What to work on:
In the paper on the leadership pattern of Jesus, what is servant leadership mainly about?

──────── Page text

By Albert Tamado 0073114 Unit 2 Assignment Submitted to Dr William Bill Kirsch In Partial Fulfilment of the Requirements for LDR5053 Leadership Training Models Global School of Theology 7 December 2010 CONTENTS Introduction Synopsis of Leadership Pattern of Jesus Belief in the Leadership Pattern of Jesus Growth in the Leadership Pattern of Jesus Relationships in the Leadership Pattern of Jesus Aspirations in the Leadership Pattern of Jesus Description of the Author’s Leadership Style in Cultural-Ministerial Context Strengths the Author’s Leadership Style Reveal

Weaknesses the Author’s Leadership Style Reveal Changes to the Author’s Leadership Style to Pattern it after the Style Modelled by Jesus How the Changes will be Implemented Conclusion Reference List Introduction This paper provides an interesting synopsis of the leadership pattern of Jesus in terms of belief, growth, and aspirations. The writer of this paper describes his leadership style in his cultural-ministerial context with the view of fairly evaluating the strength and weaknesses therein. In matching his leadership style with that of Jesus, the writer identifies principles that can enrich his leadership.

At the end the writer provides strategies of how he will improve his leadership style on the basis of the perfect model of Jesus. Synopsis of Leadership Pattern of Jesus Key to the leadership of Jesus is the concept of servant leadership and principle-centred leadership which He models perfectly. Servant leadership is mainly about humble sacrificial service in accomplishing the mission of God and serving those in this mission (Wilkes 1988, 18). Principle-centred leadership is where a leader leads on the basis of foundational leadership principles.

A leader follows tested values than his emotions or prejudices. On the whole the leadership of Jesus can be summarised as leading disciples to grow, helping them to grow, teaching them to relate, and stimulating the disciples to have aspirations (Nile 1988, 31). Jesus as a servant leader came to serve by giving His life and not to be served (Mark 10:45) Longenecker (1995, 34) summarises the life of Jesus in transforming disciples into leaders as “He loved them, lived among them, shared Himself with them, taught them, and put up with them. This is a perfect example of the life of a leader in relation to his followers. Belief in the Leadership Pattern of Jesus According to Longenecker (1995, 39) ‘since faith is the foundation of leadership, [Jesus] began by leading his men to believe. ‘ A person’s life is coloured all round by what he/she believes. If we change what a person believes we have totally changed the course of his life. Our convictions drive us into action. The last thing for a person to give up is his/her core beliefs. Leaders are sustained by what they believe and who they believe.

────────────────
──────── Raw data

With vdW-DF3-opt2, we obtain for the (110) surface of tetragonal Al4InRh5 (#123) (8.4 Å film) (remark: doubtful: it includes the strain energy of another functional's geometry) a γ_surf of 2.01 J/m2.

────────────────

Reply to the task:
Humble sacrificial service in accomplishing the mission of God and serving those in this mission.